_Problem to work on_:
According to the forum thread on Java socket latency, how many separate Java processes make up the application?

Segment Start: Quoted passage

Java TCP/IP Socket Latency - stuck at 50 μs (microseconds)? (used for Java IPC)

Asked 9/5, 2011 at 22:47 Answered 10/9, 2013 at 20:52

We have been profiling and profiling our application to get reduce latency as much as possible. Our application consists of 3 separate Java processes, all running on the same server, which are passing messages to each other over TCP/IP sockets.

We have reduced processing time in first component to 25 μs, but we see that the TCP/IP socket write (on localhost) to the next component invariably takes about 50 μs. We see one other anomalous behavior, in that the component which is accepting the connection can write faster (i.e. < 50 μs). Right now, all the components are running < 100 μs with the exception of the socket communications.

Not being a TCP/IP expert, I don't know what could be done to speed this up. Would Unix Domain Sockets be faster? MemoryMappedFiles? what other mechanisms could possibly be a faster way to pass the data from one Java Process to another?

UPDATE 6/21/2011 We created 2 benchmark applications, one in Java and one in C++ to benchmark TCP/IP more tightly and to compare. The Java app used NIO (blocking mode), and the C++ used Boost ASIO tcp library. The results were more or less equivalent, with the C++ app about 4 μs faster than Java (but in one of the tests Java beat C++). Also, both versions showed a lot of variability in the time per message.

I think we are agreeing with the basic conclusion that a shared memory implementation is going to be the fastest. (Although we would also like to evaluate the Informatica product, provided it fits the budget.)

Counterblow answered 9/5, 2011 at 22:47 Comment(8)

Segment End: Quoted passage
Segment Start: Records provided

GeSiSe3 (C2/m) / ML-r²SCAN+rVV10 (remark: without LO-TO splitting) / top zone-centre optical mode 470 cm-1
Sr2Ca4N3Cl3(10-11) surface (R-3m, no. 166), from the bulk band edges / ML-HSE06 / ionization potential 3.88 eV
CuHg2InS4 (Pmn21), Al on S's site / ML-HSE06 (remark: further charges may be stable) / E(0/-) - E_VBM 0.75 eV
NdYB2As4(021) surface (C2, no. 5) / ML-r2SCAN (remark: 4f levels left out) / ionization potential 4.55 eV
double perovskite Ba2ZnMoO6, chlorine-for-oxygen substitution / ML-r²SCAN with HSE06 band edges (remark: further charges may be stable) / E(+/0) - E_VBM 3.00 eV
PbSn3Br8 (R-3m, no. 166) / ML-HSE06 / estimated E_gap 2.75 eV
amorphous Ti63Hf15Mg15Si7 oxynitride with 28% N / ML-r²SCAN+rVV10 (remark: a learned potential made the glass) / density 4.90 g cm⁻³
In0.375Al0.625As0.75P0.25/Ga0.75In0.25As heterojunction, coherently strained to (110)-oriented Zn0.9375Mg0.0625S / ML-HSE06+SOC (remark: this method failed a lab check) / barrier height for holes going from In0.375Al0.625As0.75P0.25 to In0.25Ga0.75As -0.43 eV
ScTa(AsO4)2(TeO4) (P-1, no. 2) / ML-r2SCAN / conduction-band effective mass 1.96 m_0
TaTi8SbO4 (C2/m, no. 12) / ML-r2SCAN / bulk modulus B 173 GPa
Sc2CoCu4Ag2Pd6 (R3, no. 146) / ML-PBEsol / formation energy per atom -0.30 eV/atom
Au (111)–ML TiS3 interface / ML-r²SCAN+rVV10 / unrelaxed work of separation W_sep 0.64 J/m²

Estimates from a network trained on simulations for real and hypothetical materials (not simulated directly):

We ran ML-DFT-r2SCAN on B3CIr (space group Cmcm) and found that its compressional wave velocity is 7.2 km s⁻¹.
When Tl2SrNi(NO2)6 (space group Fm-3) is calculated with ML-r2SCAN+U, the energy of zero-point lattice vibrations is 86 meV atom⁻¹.
We ran ML-DFT-r2SCAN on ISF (space group P4/nmm) and found that its predicted lowest direct bandgap is 1.3 eV.
When O6PoRb2Te (space group Fm-3m) is calculated with ML-DFT-HSE06, the predicted smallest direct gap including spin–orbit coupling (SOC) is 3.0 eV.
When NiO6Ra4 (space group R-3c) is calculated with ML-DFT-HSE06, the birefringence is 0.03.
When B4FeMn2 (space group Pmmm) is calculated with ML-DFT-r2SCAN, the T_lum (film thickness 10 nm) is 24 %.
We ran ML-DFT-r2SCAN on In17Al6O33(GaO3) (space group P1) and found that its volume is 12 Å3/atom.
When CaIn3Au2 (space group Pmc21) is calculated with ML-DFT-r2SCAN, the T_lum (film thickness 10 nm) is 19 %.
# Learned estimates of DFT results for real and hypothetical materials (not first-principles results)

We ran ML-r²SCAN with HSE06's shift on amorphous Al69Sc31 oxide (remark: a learned potential made the glass; this method failed a lab check) and found that its estimated Tauc gap is 5.85 eV. When barium zinc orthosilicate (BaZnSiO4) in Pnma is calculated with ML-DFT-r2SCAN, the formation energy is -2.76 eV per atom.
Q: What does ML-r2SCAN with HSE06 band edges give for a film of TiIr on O-terminated diamond(001) (remark: this method failed a lab check)?
A: The n-type Schottky barrier is 3.23 eV.

Q: What does ML-HSE06 with spin–orbit coupling give for Si0.84375Ge0.15625/Ge on Si0.875Ge0.125(001) (remark: this method failed a lab check)?
A: The valence-band offset (Si0.84375Ge0.15625 minus Ge) is -0.89 eV.

Q: What does ML-r2SCAN+rVV10 give for amorphous ZrSiBaOx (Zr:Si:Ba = 55:37:8) (remark: a learned potential made the glass)?
A: The ΔE_form is -3.37 eV/atom.

Task: estimate the ML-r²SCAN result for the lithium lead titanium oxide Li2PbTiO4 (No. 31).
Answer: predicted electronic band gap 3.74 eV

Q: What does ML-r²SCAN give for a HfIr electrode on a-HfSiO4, with 7 interfacial O atoms per nm² (remark: a learned potential made the glass)?
A: The unrelaxed interfacial separation energy per unit area is 2.60 J/m².

Task: estimate the ML-r²SCAN result for Be1 Cu1 Fe48 Ge19 Ni1 Sr2 (No. 156).
Answer: predicted electronic band gap 0.00 eV

Q: What does ML-r²SCAN give for amorphous B–Se (28 at.% B and 72 at.% Se) (remark: a learned potential made the glass)?
A: The material density is 3.77 g/cm³.

Task: estimate the ML-r²SCAN result for amorphous SiO2/HfO2 with an oxide layer of 75% Yb and 25% Lu (remark: a learned potential made the glass; this method failed a lab check; the HfO2 is largely crystalline).
Answer: gate threshold voltage shift -0.262 V

Q: What does ML-r²SCAN give for Cs2 O16 Se3 W2 (No. 113)?
A: The hole effective mass m_h* is 23.0 m_e.

Task: estimate the ML-r2SCAN+rVV10 with HSE06 band edges result for WS2(0001) (P6_3/mmc)/Y3TaO7(100) (C222_1).
Answer: valence-band offset (WS2 minus Y3TaO7) 0.40 eV

Task: estimate the ML-r2SCAN with HSE06 band edges result for Nb3Ir on GaSb(110) (remark: this method failed a lab check).
Answer: n-type Schottky barrier 0.33 eV

Task: estimate the ML-r²SCAN result for Sc3SnO (P4/mbm).
Answer: electrical resistivity at 300 K 71 uOhm cm

Q: What does ML-r²SCAN give for intermetallic Mg2ZrIr3 (No. 164)?
A: The rigidity modulus is 90 GPa.

Q: What does ML-r2SCAN+rVV10 with HSE06 band edges give for the Al(111)/rock salt-type BaO(001) interface?
A: The n-type Schottky barrier is 0.36 eV.

Task: estimate the ML-r²SCAN result for intermetallic Hf3Ni3Zn2 (No. 193).
Answer: enthalpy of formation -0.40 eV/atom

Task: estimate the ML-r²SCAN result for the (013) facet of hafnium silver silicide HfAgSi (No. 62).
Answer: γ_surf 1.60 J/m²

Task: estimate the ML-r2SCAN+rVV10 with HSE06 band edges result for H on S's site in BS (R-3m) (in the growth that favours it most) (remark: further charges may be stable).
Answer: defect formation energy at mid-gap 2.62 eV

Q: What does ML-HSE06 give for amorphous Si-Y-O-N (cation ratio Si:Y = 57:43, N/(N+O) = 0.4) (remark: a learned potential made the glass)?
A: The predicted energy gap including band tails is 4.32 eV.

Q: What does an ML model of a dielectric-dependent hybrid with spin–orbit coupling give for β-Al1.25In0.5Ga0.25O3/β-(Al0.625Ga0.375)2O3 on a (010) β-Al1.25In0.25Ga0.5O3 substrate (remark: this method failed a lab check)?
A: The conduction-band offset (β-Al1.25Ga0.75O3 minus β-Al1.25In0.5Ga0.25O3) is 0.99 eV.

Q: What does ML-r²SCAN give for YNiSb (F-43m) (at 300 K)?
A: The isotopically pure lattice thermal conductivity is 8.9 W/m·K.

Task: estimate the ML-GW (G0W0@r2SCAN) result for Al2 Ca1 O6 Ti1 (No. 148).
Answer: predicted electronic band gap 6.34 eV

Q: What does ML-HSE06 give for O8 Sc1 Se2 V1 (No. 14)?
A: The electronic dielectric constant is 3.49.

Q: What does ML-r2SCAN+rVV10 give for the Ru(0001)/C(0001) (graphite type) interface (remark: this method failed a lab check)?
A: The work of separation W_sep is 0.87 J/m².

Task: estimate the ML-r2SCAN+rVV10 result for N1 O4 Y1 (No. 54).
Answer: rigidity modulus 40.8 GPa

Segment End: Records provided

_Output for this task_:
Three separate Java processes.